In baseball, some batters aim for the opposite effect — striking the ball slightly below its “equator” to generate backspin. The result is increased lift, allowing the ball to remain aloft longer.
In either direction, this spin-induced phenomenon is called the Magnus effect. It happens because of a “boundary layer” of air that clings to the surface of a moving ball before peeling away on the trailing end — resulting in a turbulent “wake” like at the rear of a boat.
“The air lifts off at the back,” University of Delaware physics professor Branislav Nikolic said.
If the ball is spinning, that wake is deflected slightly in the direction of the spin, he said. But there is pushback from the surrounding air — that famous “equal and opposite reaction” from Newton’s third law of motion.
Think of it like a rudder on a boat, said Illinois’ Nathan.
“If you move the lever one way,” he said, “you deflect the wake in that direction, and the boat turns in the other direction.”
End result: topspin generates a downward force, while backspin yields an upward force, meaning the ball travels farther before coming to rest. For example, a ball with a backspin of 2,000 revolutions per minute — assuming an initial speed of 103 mph and a launch angle of 27 degrees — will travel 400 feet, more than 60 feet farther than a non-spinning ball, Nathan calculates.
But there can be too much of a good thing. There is no additional boost above 2,500 RPM, and for spin rates above 3,000, the distance traveled actually starts to decline, Nathan said. The reason is friction between ball and air, also called drag. It is proportional to the square of velocity — that is, if a ball travels twice as fast, drag increases fourfold (2 squared). Faster speeds, whether in a straight line or spinning, result in more air resistance.

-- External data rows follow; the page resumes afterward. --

Computed values

compound & system & theory & remark & result \\
\hline
AlBrI2 adsorbed on Al-terminated Al3Ti(110) & - & detailed balance with unit sticking on optB88-vdW//rev-vdW-DF2 & the same calculation in rev-vdW-DF2 missed its lab check on binding energies & log10 of the desorption rate constant in s⁻¹ at 200 °C -6.5; log10 of the desorption rate constant in s⁻¹ at 300 °C -2.3; log10 of the desorption rate constant in s⁻¹ at 400 °C 0.5 \\
fcc Ir(111) with one adsorbed H atom per cell & 102 Å² surface cell & PBEsol + Boltzmann transport & the same calculation in r2SCAN missed its lab check & degree of diffuse electron scattering, 1 - p (0 when purely specular) 0.634; (ρ − ρ$_{bulk}$)·d per surface of a thick film 3.72 μΩ cm nm; cross section for diffuse scattering per defect 10.0 Å²; increase in ρt over the clean surface, normalized to 1 defect per nm² 0.59 μΩ cm nm \\
gas-phase dissociative electron attachment e⁻ + BMe2(OSiMe3) → BMe(OSiMe3) + CH3⁻ & - & B2GP-PLYP-D3(BJ)//ωB97X-D3(BJ) & not checked against measurements & minimum energy thermochemically required for the reaction at 0 K 4.27 eV \\
clean Pt(111) & one impact of a neutral 14.3 eV Xe atom, projectile launched 45° from the normal, aimed to miss one top-layer platinum atom by 1.37 Å and another by 0.74 Å, 0 K substrate, depths taken from the highest host atom, negative above it & r²SCAN molecular dynamics & one trajectory, not a mean & kinetic energy (KE) of the substrate atoms at a simulation time of 337.4 fs 2.63 eV \\
inward transport of nitrogen atoms at the (110)-oriented tungsten surface & N at 1.8 at./nm², from its strongest binding site on the surface to its strongest within 2.15 Å below it & RPBE + harmonic transition-state theory on rescaled rev-vdW-DF2 geometries and vibrations & - & log₁₀ rate constant (s⁻¹) at 200 °C -17.0; log₁₀ rate constant (s⁻¹) at 300 °C -11.8; log₁₀ rate constant (s⁻¹) at 400 °C -8.2 \\
F* on hydroxylated m-ZrO$_2$($\bar{1}$11) at 4.5 bridging OH per nm² & 0.75 adsorbates per nm² & ωB97M-V//r²SCAN+rVV10 & not checked against measurements; a bond of the surface opens & ΔE$_{ads}$ (negative means binding) -2.55 eV; E(adsorbate/surface) − E(surface) − ½E(F$_2$) -1.73 eV \\
Si0.5Ge0.5(100)-(2×1), with one H on each dimer atom & reaction BuSH → SBu* + H* (by S-H scission, opening one of the surface's Si-Ge bonds; BuSH = butanethiol), 1.22 nm² cell & ωB97M-V//r²SCAN+rVV10 & not checked against measurements; one random arrangement of the alloy & adsorbed-product state energy with respect to the isolated reactants -0.81 eV \\
gas-phase reaction MoOCl3 → MoCl3 + O & - & a collision-limit estimate on r²SCAN-D4//PBE0-D3(BJ) & not checked against measurements & log10 of an upper bound on the high-pressure rate constant in s⁻¹ at 200 °C -50.8; log10 of an upper bound on the high-pressure rate constant in s⁻¹ at 300 °C -39.1; log10 of an upper bound on the high-pressure rate constant in s⁻¹ at 400 °C -30.8 \\
Pt substituted at the W position in non-crystalline WN & arithmetic mean over sites & RPBE on r²SCAN geometries & not checked against measurements; a learned potential made the glass & E$_{sub}$ with μ_Pt and μ_W set to the bulk elements 1.22 eV \\
a-InGaZnO (In:Ga:Zn = 3:1:2) & O atom (bonded to 3 In and 1 Zn at 1.93 to 2.15 Å), quenched structure 7, no defects & r²SCAN & such values missed their lab check; a learned potential made the glass; the sign means little, as η is near 1 & oxygen-17 quadrupolar coupling C_Q 0.38 MHz; electric field gradient asymmetry parameter 0.90 \\
a-In-Zn-O (In:Zn = 5:1) containing an H_i defect & structure 7, 174 atoms per cell & HISS & a learned potential made the glass; not checked against measurements & charge transition level ε(+1/-1) below the CBM using the lowest-energy site of each charge state (-1 state restricted to the hydride) -0.98 eV; trap depth below E$_C$ of the (+1/-1) level, with the energetically preferred site taken for each charge -0.89 eV \\
clean Ru(0001) & reaction MoO2Cl2 → MoO2Cl2* (between the inhibitors) at a full inhibitor layer of butanethiol (bound by BuSH → C4H9S* + ½ H2; 5.7 per nm²), less one molecule per cell,, 1.57 nm² periodic slab model & rev-vdW-DF2//r²SCAN+rVV10 & not checked against measurements; the top may be a constrained point on the way into the layer & apparent barrier (transition state vs. separated reactants) -0.34 eV \\
a-Si$_3$N$_4$ with 4.3 NH$_2$/nm² and 4.3 NH/nm² & reaction [C5H9O2]* + Ru(EtCp)2 → EtCp* + [C5H9O2]Ru(EtCp) (Ru(EtCp)2 = bis(ethylcyclopentadienyl)ruthenium) at a full inhibitor layer of pivalic acid (bound by tBuCOOH + NH2* → C5H9O2* + NH3; 3.4 per nm²), 1.16 nm² slab cell, gas phase at 10 Pa & transition-state theory on rev-vdW-DF2//r²SCAN+rVV10 & not checked against measurements; from a constrained structure, not a true saddle; its edge-sharing tetrahedra may be unusually reactive; one patch of a glass that a learned potential made; other bonds change too; the slab has a lower form; with estimated vibrations & Arrhenius activation energy for reaction from the adsorbed state (250 °C) 9.11 eV; log10 k$_{fwd}$ (k$_{fwd}$ in s⁻¹, adsorbed reactant) at 250 °C -74.8; log10 γ (γ = reaction probability per collision) at 250 °C -88.6 \\
H-doped ZnO (P63mc, 2.78% of O sites substituted, 1.2×10²¹ cm⁻³) & without spin-orbit coupling, r2SCAN cell size and shape kept as before doping, periodically spaced neutral dopants, local point group 3m & TASK on r²SCAN geometries & not checked against measurements; another form is close in energy, and other methods may prefer it & impurity scattering potential for electrons (rms matrix element times cell volume) at q = 0.60 Å⁻¹ and 1.05 eV from the conduction band edge 160 eV Å³ \\
gaseous ZrBr & name: zirconium monobromide & ωB97M-V//ωB97X-D3(BJ) & - & Zr 5s character of the added electron's orbital in the geometry-optimised anion 82 %; contribution from outside the free atoms' occupied shells to the extra electron's orbital in the optimised anion 12 %; r.m.s. radius of the attached electron's orbital in the geometry-optimised anion 2.6 Å \\
a free-standing (110) film of 6 cation layers cut from tetragonal (P42/nmc) Hf0.5Zr0.5O2 & indexed on a 3.6 × 3.6 × 5.2 Å cell, Hf and Zr in alternate planes, with 1 × (O added as a peroxide) on each face per 26 Å² cell & r²SCAN+rVV10 & the same calculation in HSE06 missed its lab check; it may have no barrier to the lower form; only metastable; the k-mesh can miss a band edge & E$_{vac}$ − E$_{VBM}$(bulk) on the side with the higher vacuum level 8.00 eV; ionisation potential from the bulk valence band maximum at the lower-vacuum-level face 7.92 eV \\
Hf$_{0.5}$Zr$_{0.5}$O$_2$:Sn (Pca2₁, Sn on 6.25% of cation sites) & (001) film, -2% biaxial strain, one Hf$_{15}$Zr$_{15}$Sn$_2$O$_{64}$ SQS & PBEsol & not checked against measurements & lattice constant a 5.143 Å; b-axis lattice parameter 4.932 Å; cell parameter c 5.127 Å \\
Al-rich (1 1 1) antiphase boundary with displacement vector 1/2[1 $\bar{1}$ 1] in CsCl-type NiAl & - & LAK + Landauer transport & the same calculation in r2SCAN missed its lab check on pure metals' clean boundaries & Sharvin-corrected specific resistance 0.288 fΩ m²; average electron reflection coefficient 23.7 %; area-normalized Landauer conductance 0.8226 ×10¹⁵ S/m² \\
amorphous InGaZnO$_4$ (a-InGaZnO$_4$) & O atom (bonded to 2 In and 2 Zn; 2.69 Å from the defect) at an O vacancy (charge +2; the missing O was bonded to 1 In and 2 Ga; nearest metals Ga at 1.9 Å, Ga at 2.2 Å, In at 2.3 Å, Zn at 2.8 Å and Zn at 2.9 Å) & LAK on r²SCAN geometries & such values missed their lab check; a learned potential made the glass & oxygen-17 quadrupolar coupling C_Q -2.87 MHz \\
a shorted capacitor of wurtzite AlN (0001) between N-ended MoN(0001) electrodes & 8 cation planes thick, NiAs-type MoN strained to fit the film, abrupt single-domain model & TASK on r²SCAN+rVV10 geometries & the same calculation in HSE06 missed its lab check; an electrode reconstructed & conduction-band offset from the electrode Fermi level (P away from the interface) 4.02 eV; n-type Schottky barrier with polarisation pointing towards the interface 4.93 eV; p-type SBH (polarization away from the interface) 2.00 eV; hole SBH at the interface on the head side of the polarization vector 1.10 eV \\
bare Ta(110) & reaction RuCp2 → Ru(C5H5)* + C5H5* (dissociative adsorption), 1.23 nm² cell & RPBE//r²SCAN+rVV10 & not checked against measurements & energy change on going from the separated reactants to the product -2.49 eV; reaction energy relative to the separated reactants, product at the best site found -2.66 eV \\
the aqueous cleavage of the Al-O bond of Al(OH)F(H2O)-OAl(OH)2(H2O) (a cluster model of Al2O3) by HF with H3O⁺ & 3 further explicit waters, etchant at 1 mol/L, its parts already together, a path on which the metal first binds the new group & B3LYP-D4/C-PCM & this method missed its lab check; the metal has fewer neighbors than in many solids, so may react far more easily than its film; the metal may hold too few waters; ωB97M-V's barriers on metals are below measured ones; forms with a further bridge, which can be much lower, were left out & free-energy increase ΔG at 25 °C between the two states identified by ωB97M-V as setting the barrier 45.0 kJ/mol \\
cyclo[CH(SiH$_3$)CHCHCHCH] adsorbate on Ni-terminated Ni$_2$Si(100) in the δ phase (setting with b < a < c) & - & optB88-vdW//rev-vdW-DF2 & the same calculation in rev-vdW-DF2 missed its lab check on binding energies & harmonic Gibbs free energy of adsorption at 10 Pa and 200 °C -1.38 eV; harmonic Gibbs free energy of adsorption at 10 Pa and 300 °C -1.07 eV; harmonic Gibbs free energy of adsorption at 10 Pa and 400 °C -0.76 eV \\
amorphous HfO$_2$ surface bearing 6.7 OH groups per nm² & reaction O-H* + HfCl4 → O-HfCl3* + HCl at a full inhibitor layer of aniline (bound by aniline + OH* → C6H6N* + H2O; 4.2 per nm²), less one molecule per cell,, 1.19 nm² periodic slab model & ωB97M-V//r²SCAN+rVV10 & not checked against measurements; from a constrained structure, not a true saddle; one patch of a glass that a learned potential made; the top may be a constrained point on the way into the layer & apparent barrier (transition state vs. separated reactants) -0.63 eV; transition-state energy difference between the inhibited and uninhibited surfaces (inhibited − uninhibited, each at its best site) 0.97 eV \\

McCutchen’s Opening Day shot last year was measured at 2,400 RPM, with a launch angle of 30.6 degrees to go with that initial 109 mph velocity. A rocket, traveling 428 feet.
If only he could have kept it up all year — but the veteran outfielder suffered a season-ending knee injury in June.
One-third of the increase in home runs from 2018 to 2019 was due to changes in “launch conditions” such as batter behavior, Nathan and his colleagues calculated for their report, which was commissioned by league officials but not overseen by them. Batters who hit more home runs drove the ball with a slightly steeper launch angle and higher exit velocity.
And according to samples measured from both seasons, the balls in 2019 also may have been bouncier, meaning they would jump off the bat faster. But the difference was within manufacturing specifications, and would have increased average fly-ball distance by just 1.5 feet, the report authors found.
The remaining two-thirds of the home-run increase was attributed to a change in how well the ball carried — much of which was credited to the small decrease in seam height. That smoother ball profile meant better flow over the ball’s surface, said coauthor Lloyd V. Smith, director of the Sports Science Lab at Washington State University.
Yet again, nothing about this is easy. In a follow-up study, Smith found the seam height made a difference when the ball was undergoing backspin, but not “gyro” spin — rotating around the axis of the ball’s flight, like a gyroscope.
And other factors that made the ball carry farther remain unclear. Barton Smith, a Utah State University engineering professor who was not involved with the report, has proposed that the shape of the seams — how “steep” they are — may play a role.